WHAT THE EXERCISE ASKS
Below are the lines to check; count those holding the string "that" and give only the number.

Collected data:
• • • •
At the r2SCAN+rVV10 level, a Cl atom (bonded to 2 Zn of the surface) of the adsorbed product of the step MoO2Cl2 → MoO2Cl* + Cl* on pristine (10-10)-oriented slab of wurtzite-phase ZnO (at a coverage of 0.75/nm²) (remark: the product may have lower forms) shows a shortest bond length Cl-Zn (to the surface) of 2.33 Å, a longest bond length Cl-Zn (to the surface) of 2.35 Å and a height above the adsorbate-free surface's top heavy atom of 1.7 Å.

r2SCAN+rVV10+SOC run on Sc6FeZn5 [C2/m], Lu substituting for Sc (next to 1 Fe, 6 Sc and 7 Zn), 1 in 12 finished: substitution energy = 0.14 eV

DFT results

HSE06 run on elemental silicon, complex formed by substitutional Al and substitutional Au (Al_{Si}–Au_{Si}), charge -1, spin 1/2, about Cs symmetry, nucleus: Si with 4 Si at 2.36 Å, 3.82 Å from the atom with the most spin, mean of 2 alike (remark: the isotropic part lacks core polarization) finished: principal ²⁹Si hyperfine value (smallest in size) = -18.7 MHz, principal ²⁹Si hyperfine value (middle in size) = -19.3 MHz, principal ²⁹Si hyperfine value (largest in size) = -31.5 MHz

According to r²SCAN, Sr3AgBiO6 (space group R-3c) has a mean Bader effective charge QB of Ag of 0.52 e, a mean Bader effective charge QB of Sr of 1.61 e, a mean Bader effective charge QB of Bi of 2.49 e and a mean Bader effective charge QB of O of -1.31 e.
At the r2SCAN shifted to the HSE06 gap level, monoclinic Ho(SO4)(OH) (space group P2_1/c, No. 14) (remark: 4f levels left out) shows a threshold energy for direct absorption of 1 per micrometer of 7.91 eV, a computed onset–gap separation (E_onset − E_gap) of 0.22 eV, a threshold energy for direct absorption of 10 per micrometer of 8.14 eV, an α_direct at λ = 589 nm of 0.00 per μm and a maximum theoretical PV efficiency for a 0.5-micrometer-thick absorber (direct absorption only) of 0.0 %.
According to r2SCAN+rVV10 shifted to the HSE06 gap, Sr5Ga2As6 (space group Pbam) has a computed onset–gap separation (E_onset − E_gap) of 0.66 eV, a threshold energy for direct absorption of 10 per micrometer of 2.03 eV, an α_direct at λ = 589 nm of 14 per μm and a maximum theoretical PV efficiency for a 0.5-micrometer-thick absorber (direct absorption only) of 11.5 %.
At the r²SCAN level, rhombohedral Mg3Rh2Sn2 (space group R-3m, No. 166) shows an electronic density of states at the Fermi level N(EF) of 0.32 per eV per atom.
At the r²SCAN level, SmPd2Al3 (space group P6/mmm) shows a ΔEf of -0.90 eV atom⁻¹.
According to r2SCAN+rVV10, C20H13Br2P (space group P-1) has an effective hole mass along a direction 6 degrees from the crystallographic b axis of 5.0 mₑ, an effective mass of holes at 19° to the bc-plane normal of 19 mₑ and a valence-band hole effective mass at an angle of 8° to the reciprocal axis c* of 27 mₑ.
At the r²SCAN level, orthorhombic CuSnVS4 (space group Imma, No. 74) shows a mean atoms-in-molecules (AIM) basin volume for Cu of 14.3 Å3, a mean atoms-in-molecules (AIM) basin volume for Sn of 14.5 Å3, a mean atoms-in-molecules (AIM) basin volume for V of 9.9 Å3 and a mean atoms-in-molecules (AIM) basin volume for S of 23.7 Å3.
At the r²SCAN level, trigonal Hf10Sn7 (space group P-31m, No. 162) shows an average imaginary part of the interband relative permittivity (800–2500 nm) of 30.
At the r²SCAN level, HgZn(SeCN)4 (space group I-4) shows a shortest C–N distance of 1.16 Å, a shortest C–Se distance of 1.79 Å, a shortest Zn–N distance of 1.94 Å and a shortest Hg–Se distance of 2.70 Å.
At the r²SCAN level, tetragonal ScTi2Zn3 (space group P4/mmm, No. 123) shows a Ti quadrupolar coupling constant CQ (absolute value) of 3.42 MHz and a highest-frequency Ti NQR line of 0.730 MHz.
According to r²SCAN, Mn3Fe2 (space group P4132) has a magnetic moment at the Fe site of 2.35 μ_B.
According to r²SCAN, Sc2Ni2Si3 (space group Cmcm) has a CIE 1976 lightness of 77, a CIELAB red-green coordinate a* of -2, a CIE b* of 6 and a metric chroma C*ab of 7.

Simulation summary

formula, space group, case, theory, remark, computed minimum vertical band gap [eV], observed
Fe2SbAsS2, Pc, "(010) surface, 17.4 Å film", GGA-PBE, doubtful, 0.333, -
α-platinum dioxide, P-3m1, "free-standing 2D crystal, 4 layers", HSE06@PBE, -, 3.503, -
(11-20)-oriented zinc silicon nitride surface, R3m, 4.6 Å film, PBE0@PBE, -, 3.355, -
AlNbN2Br2, Pm, "free-standing 2D crystal, 2 layers", HSE, -, 2.906, -
MgTaNbO6, P-42_1m, -, SCAN, -, 2.814, -
WMoS2Te2, Cm, -, r2SCAN+rVV10, -, 1.083, -
MgZnSe2, P3m1, -, GLLB-SC, -, 2.943, -
Ti2N2O, Cmc21, -, PBE+U, -, 2.387, -
tin dioxide, P6_3mc, "free-standing 2D crystal, 3 layers", LDA, -, 2.316, SnO2 (P42/mnm): band gap 3.5 eV (n-type electrode)
(11-20)-oriented CsRbH2 surface, R-3m, 4.4 Å film, WC, -, 2.411, -
SnHgSe2, Cm, -, HSE06@PBE, -, 0.891, -
(11-20)-oriented AlB2P2As surface, P3m1, 8.3 Å film, r²SCAN, -, 0.580, -
bismuth sulfide, R-3m, "free-standing 2D crystal, 3 layers", r2SCAN+D3(BJ), -, 1.083, Bi2S3 (Pnma): smallest direct gap 1.7 eV (electrodeposited film)
ZrSSe, P3m1, -, LDA, -, 1.120, -
(11-20)-oriented MgZnO2 surface, R3m, 4.9 Å film, HSE06@PBE, -, 3.822, "MgZnO2 (alloy, P63mc): band gap 4.5 eV (film)"
LaSi2TaO8, I-4m2, "(100) surface, 10.3 Å film", PBE0@PBE, -, 5.765, -
Al2PAs, P3m1, -, r²SCAN, -, 2.354, -
(110)-oriented calcium chromate surface, I4_1/amd, 5.2 Å film, MS2, doubtful, 2.739, -
(001)-oriented beta-TaNO surface, P2_1/c, 10.1 Å film, LDA, -, 1.766, "bulk TaNO (P21/c): smallest direct gap 2.67 eV (powder, optical)"
(11-20)-oriented InYAl2N4 surface, P3m1, 8.5 Å film, GGA-PBE, -, 1.315, -
Ge4H, -, free-standing 2D crystal, HSE, -, 0.796, -
(0001)-oriented beta-germanium nitride surface, -, 7.7 Å film, GLLB-SC, -, 2.271, -
BaSrO4, Pmn21, "(100) surface, 5.1 Å film", HSE06@PBE, -, 3.869, -
(010)-oriented Rb2K3Cl5 surface, C2/m, 8.0 Å film, PBE0@PBE, -, 6.166, -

Calculated properties

MoN (P63/mmc)
functional: DFT-r2SCAN
V/N: 10 A^3/atom
measured: MoN (P63mc): volume 10.01 Å³/atom (diffraction)

WTeSe/PtSe2 bilayer
functional: r2SCAN+rVV10 with HSE06 band edges
conduction band offset ΔEc (positive if lower in PtSe2): 0.165 eV

La(111)/rock salt-type CaO(001) interface
functional: r2SCAN+rVV10
remark: this method failed a lab check: a work of adhesion's change between two substrates
interfacial work of separation: 0.870 J/m^2
adhesion work (no more than twice the surface energy of the metal): 0.875 J/m^2
contact angle (CA): 88.5 °

TiN(001)/anti-rutile-type Ti2N(110) interface
functional: r2SCAN+rVV10
interfacial work of separation: 2.14 J/m^2
adhesion work (no more than twice the surface energy of the metal): 2.14 J/m^2
contact angle (CA): 78.5 °
film–substrate separation: 2.01 Å

Nb2CS2 contact to monolayer PtTe2
functional: r2SCAN+rVV10 with HSE06 band edges
remark: this method failed a lab check: a barrier's change between two contacts, against spectra
n-type Schottky barrier: 1.01 eV
p-type Schottky barrier: -0.360 eV

K0.5Na0.5NbO3/SrTiO3 on SrTiO3(001)
functional: a dielectric-dependent hybrid + SOC
valence band offset ΔEv (positive if lower in SrTiO3): -0.292 eV
calculated bandgap of K0.5Na0.5NbO3: 3.11 eV
calculated bandgap of SrTiO3: 3.45 eV

hexagonal CrSi2(10-10)/orthorhombic Na2PtO2(001) interface
functional: r2SCAN+rVV10
shortest nearest-neighbor distance across the interface: 1.83 Å

cubic CsPbBr3(100)/cubic MgO(100) stack
functional: r2SCAN+rVV10 with HSE06 band edges
valence band offset ΔEv (positive if lower in MgO): 1.18 eV
conduction band offset ΔEc (positive if lower in MgO): -4.49 eV

WSSe/MgPSe3 bilayer
functional: HSE06 with r2SCAN's spin-orbit shift
calculated bandgap of MgPSe3: 3.04 eV
calculated bandgap of WSSe: 1.90 eV

Fm-3m MgSe(100) on R-3m CdCN2(01-12), fit 2
functional: r2SCAN+rVV10
interfacial work of separation: 0.612 J/m^2
shortest nearest-neighbor distance across the interface: 2.12 Å
interfacial dipole: 0.580 eV

tetragonal Ti5Se4(100)/cubic BaS(100) interface
functional: r2SCAN+rVV10
shortest nearest-neighbor distance across the interface: 2.49 Å
interfacial dipole: 1.14 eV

cubic TiC(100) on top of cubic ScAuSn(100)
functional: r2SCAN+rVV10 with HSE06 band edges
remark: this method failed a lab check: a barrier's change between two metals on one substrate
n-type Schottky barrier: 0.361 eV
p-type Schottky barrier: -0.205 eV

cubic BP(110)/rhombohedral B6As(10-11) interface
functional: r2SCAN+rVV10
shortest nearest-neighbor distance across the interface: 1.81 Å
interfacial dipole: -0.0300 eV

cubic RuS2(100)/cubic BaSnO3(100) stack
functional: r2SCAN+rVV10 with HSE06 band edges
valence band offset ΔEv (positive if lower in BaSnO3): 0.197 eV
conduction band offset ΔEc (positive if lower in BaSnO3): -0.639 eV

rhombohedral Bi4Se3(0001)/hexagonal Zr(0001) interface
functional: r2SCAN+rVV10
interfacial work of separation: 2.90 J/m^2
shortest nearest-neighbor distance across the interface: 2.68 Å
work function difference (Bi4Se3 minus Zr): 0.640 eV

Cmcm NiB(010) on P42/mnm MnO2(100)
functional: r2SCAN+rVV10
remark: this method failed a lab check: work of separation
interfacial work of separation: 1.62 J/m^2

Computed values

An O atom (bonded to 1 In, 1 Ga and 2 Zn; 3.73 Å from the defect) at interstitial H (charge -1; as H on metal; nearest metals Zn at 1.7 Å, Zn at 1.7 Å, Ga at 2.5 Å, Zn at 3.0 Å and Ga at 3.2 Å) in a-InGaZnO (In:Ga:Zn = 1:1:2) was studied in HSE06 on r²SCAN geometries (remark: such values missed their lab check; a learned potential made the glass; usually not the lowest form at this charge; the sign means little, as η is near 1), where its quadrupole coupling C_Q of ¹⁷O equals 4.42 MHz.
The H-Si pair (H_i–Si_Al) in alpha-Al2O3 (charge -1, C3 symmetry, atom: the defect's H, with 1 Si and 1 Al as neighbours) was studied in DFT (r2SCAN), where its on-site force constant (stiffest axis, with all other atoms held) equals 29.1 eV/Å², its on-site force constant (middle axis, with all other atoms held) equals 6.11 eV/Å², its on-site force constant (softest axis, with all other atoms held) equals 6.07 eV/Å² and its harmonic zero-point energy with H less that with D equals 96 meV.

Compound & Symmetry & Theory & Result \\
\hline
Al$_{2}$Ba$_{2}$NaH$_{11}$ & I4/mmm, no. 139 & r²SCAN & in-plane electron effective mass m*$_{ab}$ 0.49 m₀; electron effective mass along c 0.94 m₀ \\
K2SbO2(PO4) & Pnma & r²SCAN & electron effective mass along [010] 0.38 m₀; a-axis electron effective mass 1.0 m₀; electron effective mass along c 1.3 m₀ \\
RuCoLiF$_{6}$ & P$\bar{3}$1c, no. 163 & r²SCAN+U & electron effective mass along c 7.1 m₀ \\
PdCo$_{2}$RbBr$_{8}$ & P$\bar{1}$, no. 2 & r²SCAN+U+rVV10 & electron effective mass at 6° from the a axis 3.3 m₀; effective electron mass at 14° to the b* axis 18 m₀; effective electron mass at 14° to the [1$\bar{1}$$\bar{1}$] direction 24 m₀ \\
AlCs$_{3}$Sb$_{2}$ & Ibam, no. 72 & r²SCAN+rVV10 & a-axis electron effective mass 0.20 m₀; electron effective mass along [010] 0.27 m₀; electron effective mass along c 0.30 m₀ \\
Sr2AgP & R-3m & r²SCAN+rVV10 & in-plane electron effective mass m*$_{ab}$ 0.27 m₀; electron effective mass along c 0.34 m₀ \\
Ca3NCl3 & P21/m & r²SCAN & electron effective mass along [010] 0.51 m₀; a-axis electron effective mass 0.55 m₀; m$_{e}$* (⊥ ab) 3.4 m₀ \\
KNpO2(CO3) & P63/mmc & r²SCAN & in-plane electron effective mass m*$_{ab}$ 30 m₀ \\
Nd2H2I3Br & P3m1 & r²SCAN+rVV10 & in-plane electron effective mass m*$_{ab}$ 1.4 m₀; electron effective mass along c 0.71 m₀ \\
Re$_{2}$AgNaO$_{8}$ & C2/m, no. 12 & r²SCAN+rVV10 & electron effective mass along [010] 3.8 m₀; electron effective mass at 20° from the a axis 3.8 m₀; electron effective mass at 20° from c* 5.4 m₀ \\
NiRe$_{2}$O$_{8}$·4H$_{2}$O & P$\bar{1}$, no. 2 & r²SCAN+U+rVV10 & effective electron mass at 2° to the [1$\bar{1}$$\bar{1}$] direction 1.5 m₀; effective electron mass at 15° to the [11$\bar{1}$] direction 9.1 m₀; effective electron mass at 15° to the [1$\bar{1}$1] direction 34 m₀ \\
Na2Au2UTe4 & C2/m & r²SCAN+rVV10 & electron effective mass along [010] 2.2 m₀; electron effective mass at 6° from the a axis 2.9 m₀; electron effective mass at 6° from c* 14 m₀ \\
KLaCr2O8 & P21/c & r²SCAN & electron effective mass along c 6.0 m₀; electron effective mass along [010] 10 m₀ \\
NaSr4F10 & C2/m & r²SCAN & a-axis electron effective mass 32 m₀; electron effective mass along [010] 43 m₀ \\
C$_{22}$H$_{40}$N$_{14}$S$_{4}$ & P$\bar{1}$, no. 2 & r²SCAN+rVV10 & electron effective mass at 5° from the a axis 6.1 m₀; electron effective mass at 5° from c* 26 m₀ \\
MoV$_{2}$TiO$_{6}$ & R3, no. 146 & r²SCAN+U & in-plane electron effective mass m*$_{ab}$ 16 m₀ \\
C$_{12}$H$_{20}$Cl$_{2}$N$_{2}$O$_{2}$Pd & P2$_{1}$, no. 4 & r²SCAN+rVV10 & a-axis electron effective mass 6.2 m₀ \\
HfInAgS$_{3}$ & Cmcm, no. 63 & r²SCAN & a-axis electron effective mass 0.21 m₀; electron effective mass along [010] 0.94 m₀; electron effective mass along c 2.8 m₀ \\
La$_{2}$Te$_{2}$S & Ibam, no. 72 & r²SCAN+rVV10 & electron effective mass along [010] 0.32 m₀; electron effective mass along c 0.36 m₀; a-axis electron effective mass 1.0 m₀ \\
LaGeTe$_{3}$ & P2$_{1}$/c, no. 14 & r²SCAN+rVV10 & electron effective mass at 9° from the normal to the bc plane 0.36 m₀; electron effective mass along [010] 0.78 m₀; m$_{e}$* (9° from [001]) 2.2 m₀ \\
SrAg2FeF8 & P2/m & r²SCAN+U & electron effective mass along [010] 1.7 m₀; m$_{e}$* along [101] 7.9 m₀ \\
HoPm$_{3}$Cs$_{4}$S$_{8}$ & R$\bar{3}$m, no. 166 & r²SCAN+rVV10 & in-plane electron effective mass m*$_{ab}$ 0.48 m₀; electron effective mass along c 0.61 m₀ \\
C$_{10}$H$_{5}$IO$_{3}$ & P$\bar{1}$, no. 2 & r²SCAN+rVV10 & m$_{e}$* at 10° from b 4.7 m₀; electron effective mass at 15° from c* 9.9 m₀; electron effective mass at 14° from the normal to the bc plane 32 m₀ \\
SnGaRbF$_{6}$ & P3, no. 143 & r²SCAN & in-plane electron effective mass m*$_{ab}$ 0.78 m₀; electron effective mass along c 1.3 m₀ \\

{"formula": "Cu14MnGe", "sg": "#123", "xc": "HSE", "net magnetic moment μ [μB per atom]": 0.28}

Fe2Cr3O12 (P21/c), (10-1) surface; r2SCAN+U+rVV10; surface energy: 0.62 J/m2
Sr11P6O2 (011) surface (No. 72); r²SCAN; surface energy: 0.70 J/m2
Li2Ni2Ga3 (0001) surface (No. 166), ISPIN = 1; r²SCAN; surface energy: 0.29 J/m2
Ba2Cu3Ag14 (11-20) surface (No. 166); r²SCAN; surface energy: 0.87 J/m2
hP12-tungsten diboride (10-12) surface (No. 194); r²SCAN; surface energy: 2.44 J/m2
Sc2TaS6 (10-12) surface (No. 162); r2SCAN+D4; surface energy: 0.19 J/m2
TiTaAl2 (I4/mmm), (213) surface; r²SCAN; surface energy: 2.22 J/m2
WONH (0001) surface (No. 156); r2SCAN+rVV10 (remark: may be polar); surface energy: 0.87 J/m2
Mg4InGa7Te16 (P1), (11-1) surface; r²SCAN; surface energy: 0.38 J/m2
ZrGa2Si (041) surface (No. 63); r²SCAN; surface energy: 1.10 J/m2
Mg15GaSi15BAs32 (P1), (01-1) surface; r²SCAN (remark: may be polar); surface energy: 0.71 J/m2
ScNi3Cu2 (01-12) surface (No. 160), ISPIN = 1; r²SCAN; surface energy: 2.09 J/m2
CaF2 (Pnma), (010) surface; r2SCAN+rVV10; surface energy: 0.89 J/m2; vs experiment: CaF2 (Fm-3m): surface energy = 0.45 J/m² (experimental)
Cd2Sb4SiBr8 (0001) surface (No. 156); r2SCAN+rVV10; surface energy: 0.10 J/m2
Sm2TaC2N (P-3m1), (01-12) surface; r²SCAN; surface energy: 0.93 J/m2
BaYGe (201) surface (No. 62); r²SCAN; surface energy: 0.61 J/m2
First-principles data

amorphous Ir80C20, melt-quenched
functional: DFT (PBEsol)
remark: some light atoms bonded to each other; not fully relaxed; a learned potential made the glass
typical C–C NN distance: 2.94 Å
typical C-to-nearest-Ir distance: 1.98 Å
typical Ir–Ir NN distance: 2.60 Å

tantalum carbide (TaC) in Fm-3m, randomly placed C vacancies, concentration 6% on the carbon sublattice, 2.9 per 100 sites overall
functional: DFT (PBEsol)
typical nearest-neighbor distance d(C–C): 3.12 Å
typical separation of C from its nearest Ta neighbour: 2.20 Å
typical nearest-neighbor distance d(Ta–Ta): 3.09 Å

non-crystalline Rh65C35, rapidly cooled from the liquid state
functional: DFT (PBEsol)
remark: some light atoms bonded to each other; a learned potential made the glass
typical C–C NN distance: 2.93 Å
typical C-to-nearest-Rh distance: 1.96 Å
typical Rh–Rh NN distance: 2.66 Å

NiAl in Pm-3m, randomly placed interstitial C atoms, 6.1 per 100 lattice sites, begun on the site that a DFT search chose
functional: DFT (PBEsol)
remark: the interstitials may not be on their most stable site; many interstitials left their starting site; a cell changed shape, which a film might not allow; not fully relaxed
typical nearest-neighbor distance d(C–C): 3.15 Å
typical separation of C from its nearest Al neighbour: 1.93 Å
typical separation of C from its nearest Ni neighbour: 1.93 Å
typical nearest-neighbor distance d(Al–Al): 2.75 Å
typical separation of Al from its nearest Ni neighbour: 2.43 Å
typical nearest-neighbor distance d(Ni–Ni): 2.72 Å

titanium nitride (TiN) in Fm-3m, randomly placed C atoms on N sites, concentration 6% on the nitrogen sublattice, 2.9 per 100 sites overall
functional: DFT (PBEsol)
typical nearest-neighbor distance d(C–C): 4.49 Å
typical separation of C from its nearest N neighbour: 2.98 Å
typical separation of C from its nearest Ti neighbour: 2.09 Å
typical nearest-neighbor distance d(N–N): 2.97 Å
typical separation of N from its nearest Ti neighbour: 2.10 Å
typical nearest-neighbor distance d(Ti–Ti): 2.97 Å

CoSi in P213, randomly placed C atoms on Si sites, 12.0 per 100 lattice sites, or 24% of the Si sites
functional: DFT (PBEsol)
remark: many defects may have changed form on relaxing; not fully relaxed
typical nearest-neighbor distance d(C–C): 2.73 Å
typical separation of C from its nearest Si neighbour: 2.52 Å
typical separation of C from its nearest Co neighbour: 1.91 Å
typical nearest-neighbor distance d(Si–Si): 2.62 Å
typical separation of Si from its nearest Co neighbour: 2.23 Å
typical nearest-neighbor distance d(Co–Co): 2.50 Å

ruthenium (Ru) in P6_3/mmc, randomly placed interstitial C atoms, defect-to-lattice-site ratio 3.1:100
functional: DFT (PBEsol)
typical nearest-neighbor distance d(C–C): 5.07 Å
typical separation of C from its nearest Ru neighbour: 1.98 Å
typical nearest-neighbor distance d(Ru–Ru): 2.60 Å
• • • •
YOUR SOLUTION
2